Work order: Beginning with the first line, please return the entries exactly through the line that contains "Mg 4.177 14.537 10.269", and leave out all later lines.

Input:
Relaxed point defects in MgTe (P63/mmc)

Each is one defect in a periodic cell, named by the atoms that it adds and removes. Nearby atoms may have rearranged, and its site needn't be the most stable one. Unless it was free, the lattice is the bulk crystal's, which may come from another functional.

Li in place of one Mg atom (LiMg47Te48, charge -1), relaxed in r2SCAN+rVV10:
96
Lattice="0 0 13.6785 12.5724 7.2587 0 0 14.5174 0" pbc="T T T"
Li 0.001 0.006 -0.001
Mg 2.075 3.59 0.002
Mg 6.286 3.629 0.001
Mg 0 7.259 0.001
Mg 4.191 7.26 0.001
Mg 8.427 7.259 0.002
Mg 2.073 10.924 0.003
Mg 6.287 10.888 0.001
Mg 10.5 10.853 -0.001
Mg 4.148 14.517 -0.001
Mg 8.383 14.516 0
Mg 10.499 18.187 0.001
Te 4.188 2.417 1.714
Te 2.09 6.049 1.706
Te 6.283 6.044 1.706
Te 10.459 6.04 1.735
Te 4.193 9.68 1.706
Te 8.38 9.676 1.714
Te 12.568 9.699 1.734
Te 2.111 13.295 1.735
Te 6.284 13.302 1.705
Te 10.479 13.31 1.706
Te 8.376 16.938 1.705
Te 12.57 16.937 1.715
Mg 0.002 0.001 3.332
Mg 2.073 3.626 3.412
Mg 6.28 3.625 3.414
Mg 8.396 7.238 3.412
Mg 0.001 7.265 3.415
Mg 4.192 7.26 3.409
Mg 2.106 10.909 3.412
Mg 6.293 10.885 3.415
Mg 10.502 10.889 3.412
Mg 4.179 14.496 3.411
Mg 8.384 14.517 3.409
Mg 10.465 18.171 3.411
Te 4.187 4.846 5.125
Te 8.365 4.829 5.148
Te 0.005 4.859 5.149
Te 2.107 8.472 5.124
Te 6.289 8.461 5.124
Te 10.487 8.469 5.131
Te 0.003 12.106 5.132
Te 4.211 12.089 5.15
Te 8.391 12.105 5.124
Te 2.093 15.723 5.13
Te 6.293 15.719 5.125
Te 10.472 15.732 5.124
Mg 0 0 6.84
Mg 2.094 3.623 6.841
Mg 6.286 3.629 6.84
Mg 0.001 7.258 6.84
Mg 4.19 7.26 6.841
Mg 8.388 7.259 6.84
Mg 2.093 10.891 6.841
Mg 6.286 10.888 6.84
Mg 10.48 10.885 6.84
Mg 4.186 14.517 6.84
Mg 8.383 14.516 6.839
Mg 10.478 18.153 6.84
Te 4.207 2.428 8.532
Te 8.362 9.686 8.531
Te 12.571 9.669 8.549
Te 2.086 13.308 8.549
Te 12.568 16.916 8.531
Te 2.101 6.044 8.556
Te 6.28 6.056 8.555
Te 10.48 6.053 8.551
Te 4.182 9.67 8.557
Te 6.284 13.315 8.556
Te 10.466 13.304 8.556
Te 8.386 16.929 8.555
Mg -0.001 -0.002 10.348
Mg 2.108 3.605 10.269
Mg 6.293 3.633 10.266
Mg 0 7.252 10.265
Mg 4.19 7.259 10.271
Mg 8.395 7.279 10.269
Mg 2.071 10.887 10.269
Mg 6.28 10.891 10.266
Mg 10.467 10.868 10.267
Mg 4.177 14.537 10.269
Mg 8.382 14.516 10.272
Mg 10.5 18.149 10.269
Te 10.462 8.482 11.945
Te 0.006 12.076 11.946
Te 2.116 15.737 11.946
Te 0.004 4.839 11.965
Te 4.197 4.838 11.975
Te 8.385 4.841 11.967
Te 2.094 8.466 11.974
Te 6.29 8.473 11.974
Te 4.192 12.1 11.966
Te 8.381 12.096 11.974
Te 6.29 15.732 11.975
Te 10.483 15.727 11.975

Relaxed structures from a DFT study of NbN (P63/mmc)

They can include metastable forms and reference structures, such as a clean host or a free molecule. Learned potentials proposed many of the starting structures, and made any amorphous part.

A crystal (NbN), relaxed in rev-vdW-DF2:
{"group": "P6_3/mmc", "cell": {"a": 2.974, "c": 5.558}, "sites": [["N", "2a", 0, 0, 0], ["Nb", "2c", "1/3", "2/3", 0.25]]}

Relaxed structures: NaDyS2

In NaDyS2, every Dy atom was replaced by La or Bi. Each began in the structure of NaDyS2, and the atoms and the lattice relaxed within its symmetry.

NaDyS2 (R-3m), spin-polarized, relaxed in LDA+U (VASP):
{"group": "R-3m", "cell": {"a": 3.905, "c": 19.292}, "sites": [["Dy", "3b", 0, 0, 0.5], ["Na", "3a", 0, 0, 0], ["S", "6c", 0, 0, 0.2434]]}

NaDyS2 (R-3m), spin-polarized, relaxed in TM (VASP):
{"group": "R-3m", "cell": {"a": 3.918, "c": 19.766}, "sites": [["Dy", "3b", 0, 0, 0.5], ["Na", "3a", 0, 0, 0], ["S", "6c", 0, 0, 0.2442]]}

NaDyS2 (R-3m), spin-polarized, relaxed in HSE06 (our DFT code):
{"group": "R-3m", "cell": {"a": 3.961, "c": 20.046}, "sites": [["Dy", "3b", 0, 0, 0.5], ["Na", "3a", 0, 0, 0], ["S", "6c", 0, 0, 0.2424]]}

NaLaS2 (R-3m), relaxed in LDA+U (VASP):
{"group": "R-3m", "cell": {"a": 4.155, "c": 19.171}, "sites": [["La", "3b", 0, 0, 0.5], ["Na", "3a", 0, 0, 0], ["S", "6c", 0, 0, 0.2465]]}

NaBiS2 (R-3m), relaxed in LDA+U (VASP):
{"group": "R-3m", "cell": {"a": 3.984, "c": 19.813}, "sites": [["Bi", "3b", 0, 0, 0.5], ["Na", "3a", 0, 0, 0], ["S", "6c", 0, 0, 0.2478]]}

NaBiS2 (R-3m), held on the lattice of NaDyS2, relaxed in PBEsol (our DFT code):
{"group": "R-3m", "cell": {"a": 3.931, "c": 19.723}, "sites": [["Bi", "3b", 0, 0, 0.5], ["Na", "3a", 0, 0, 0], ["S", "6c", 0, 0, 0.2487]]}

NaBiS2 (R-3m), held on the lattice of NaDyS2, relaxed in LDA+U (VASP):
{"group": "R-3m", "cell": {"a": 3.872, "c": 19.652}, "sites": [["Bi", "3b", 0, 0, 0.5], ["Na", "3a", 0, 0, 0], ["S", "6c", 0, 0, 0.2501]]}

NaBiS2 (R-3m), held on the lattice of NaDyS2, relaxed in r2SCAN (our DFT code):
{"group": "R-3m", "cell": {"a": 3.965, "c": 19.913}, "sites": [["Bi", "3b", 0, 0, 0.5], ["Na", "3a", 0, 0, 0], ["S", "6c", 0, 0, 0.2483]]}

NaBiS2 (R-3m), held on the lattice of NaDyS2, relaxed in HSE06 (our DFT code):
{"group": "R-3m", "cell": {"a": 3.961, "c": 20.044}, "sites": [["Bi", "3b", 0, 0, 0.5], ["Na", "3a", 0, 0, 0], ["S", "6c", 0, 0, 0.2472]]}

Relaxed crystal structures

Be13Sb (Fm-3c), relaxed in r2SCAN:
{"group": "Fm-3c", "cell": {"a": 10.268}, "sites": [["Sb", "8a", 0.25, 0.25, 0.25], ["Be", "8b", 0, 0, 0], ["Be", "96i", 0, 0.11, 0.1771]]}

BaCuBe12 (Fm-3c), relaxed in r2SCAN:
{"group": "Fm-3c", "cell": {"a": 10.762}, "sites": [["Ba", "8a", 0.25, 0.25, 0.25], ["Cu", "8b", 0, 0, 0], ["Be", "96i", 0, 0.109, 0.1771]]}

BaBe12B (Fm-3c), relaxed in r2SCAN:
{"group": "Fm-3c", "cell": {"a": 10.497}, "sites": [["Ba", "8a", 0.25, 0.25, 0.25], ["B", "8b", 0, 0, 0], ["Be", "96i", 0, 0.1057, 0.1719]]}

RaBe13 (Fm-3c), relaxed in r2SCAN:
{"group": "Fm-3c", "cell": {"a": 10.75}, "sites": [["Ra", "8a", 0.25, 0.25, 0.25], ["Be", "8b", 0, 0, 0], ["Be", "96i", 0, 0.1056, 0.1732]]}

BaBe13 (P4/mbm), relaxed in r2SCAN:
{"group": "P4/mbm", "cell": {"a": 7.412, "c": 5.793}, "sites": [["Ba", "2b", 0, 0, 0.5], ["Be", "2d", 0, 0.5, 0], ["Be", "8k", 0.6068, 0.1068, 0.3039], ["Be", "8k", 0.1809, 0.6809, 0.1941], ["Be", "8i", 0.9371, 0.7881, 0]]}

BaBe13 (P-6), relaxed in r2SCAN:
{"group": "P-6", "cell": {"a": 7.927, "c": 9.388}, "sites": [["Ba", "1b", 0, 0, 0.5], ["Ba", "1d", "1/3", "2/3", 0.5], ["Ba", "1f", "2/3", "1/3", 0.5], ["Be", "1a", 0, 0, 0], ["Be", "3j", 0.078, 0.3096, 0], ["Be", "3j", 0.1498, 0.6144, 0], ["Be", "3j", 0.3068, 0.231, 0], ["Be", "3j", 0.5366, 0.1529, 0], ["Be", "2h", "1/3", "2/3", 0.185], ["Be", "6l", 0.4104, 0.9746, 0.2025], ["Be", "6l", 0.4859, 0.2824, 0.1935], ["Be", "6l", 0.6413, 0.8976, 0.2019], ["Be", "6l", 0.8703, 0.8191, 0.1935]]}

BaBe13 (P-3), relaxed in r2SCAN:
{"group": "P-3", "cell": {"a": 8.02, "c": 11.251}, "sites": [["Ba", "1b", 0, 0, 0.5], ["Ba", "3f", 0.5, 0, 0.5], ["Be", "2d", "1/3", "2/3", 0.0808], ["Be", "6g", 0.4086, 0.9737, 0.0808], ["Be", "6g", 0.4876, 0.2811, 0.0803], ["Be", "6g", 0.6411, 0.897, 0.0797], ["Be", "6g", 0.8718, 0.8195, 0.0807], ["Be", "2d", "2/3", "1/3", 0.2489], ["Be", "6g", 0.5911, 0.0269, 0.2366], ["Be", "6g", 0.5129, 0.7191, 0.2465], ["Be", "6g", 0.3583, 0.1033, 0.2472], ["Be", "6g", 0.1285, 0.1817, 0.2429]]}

Solution for this exercise:
Relaxed point defects in MgTe (P63/mmc)

Each is one defect in a periodic cell, named by the atoms that it adds and removes. Nearby atoms may have rearranged, and its site needn't be the most stable one. Unless it was free, the lattice is the bulk crystal's, which may come from another functional.

Li in place of one Mg atom (LiMg47Te48, charge -1), relaxed in r2SCAN+rVV10:
96
Lattice="0 0 13.6785 12.5724 7.2587 0 0 14.5174 0" pbc="T T T"
Li 0.001 0.006 -0.001
Mg 2.075 3.59 0.002
Mg 6.286 3.629 0.001
Mg 0 7.259 0.001
Mg 4.191 7.26 0.001
Mg 8.427 7.259 0.002
Mg 2.073 10.924 0.003
Mg 6.287 10.888 0.001
Mg 10.5 10.853 -0.001
Mg 4.148 14.517 -0.001
Mg 8.383 14.516 0
Mg 10.499 18.187 0.001
Te 4.188 2.417 1.714
Te 2.09 6.049 1.706
Te 6.283 6.044 1.706
Te 10.459 6.04 1.735
Te 4.193 9.68 1.706
Te 8.38 9.676 1.714
Te 12.568 9.699 1.734
Te 2.111 13.295 1.735
Te 6.284 13.302 1.705
Te 10.479 13.31 1.706
Te 8.376 16.938 1.705
Te 12.57 16.937 1.715
Mg 0.002 0.001 3.332
Mg 2.073 3.626 3.412
Mg 6.28 3.625 3.414
Mg 8.396 7.238 3.412
Mg 0.001 7.265 3.415
Mg 4.192 7.26 3.409
Mg 2.106 10.909 3.412
Mg 6.293 10.885 3.415
Mg 10.502 10.889 3.412
Mg 4.179 14.496 3.411
Mg 8.384 14.517 3.409
Mg 10.465 18.171 3.411
Te 4.187 4.846 5.125
Te 8.365 4.829 5.148
Te 0.005 4.859 5.149
Te 2.107 8.472 5.124
Te 6.289 8.461 5.124
Te 10.487 8.469 5.131
Te 0.003 12.106 5.132
Te 4.211 12.089 5.15
Te 8.391 12.105 5.124
Te 2.093 15.723 5.13
Te 6.293 15.719 5.125
Te 10.472 15.732 5.124
Mg 0 0 6.84
Mg 2.094 3.623 6.841
Mg 6.286 3.629 6.84
Mg 0.001 7.258 6.84
Mg 4.19 7.26 6.841
Mg 8.388 7.259 6.84
Mg 2.093 10.891 6.841
Mg 6.286 10.888 6.84
Mg 10.48 10.885 6.84
Mg 4.186 14.517 6.84
Mg 8.383 14.516 6.839
Mg 10.478 18.153 6.84
Te 4.207 2.428 8.532
Te 8.362 9.686 8.531
Te 12.571 9.669 8.549
Te 2.086 13.308 8.549
Te 12.568 16.916 8.531
Te 2.101 6.044 8.556
Te 6.28 6.056 8.555
Te 10.48 6.053 8.551
Te 4.182 9.67 8.557
Te 6.284 13.315 8.556
Te 10.466 13.304 8.556
Te 8.386 16.929 8.555
Mg -0.001 -0.002 10.348
Mg 2.108 3.605 10.269
Mg 6.293 3.633 10.266
Mg 0 7.252 10.265
Mg 4.19 7.259 10.271
Mg 8.395 7.279 10.269
Mg 2.071 10.887 10.269
Mg 6.28 10.891 10.266
Mg 10.467 10.868 10.267
Mg 4.177 14.537 10.269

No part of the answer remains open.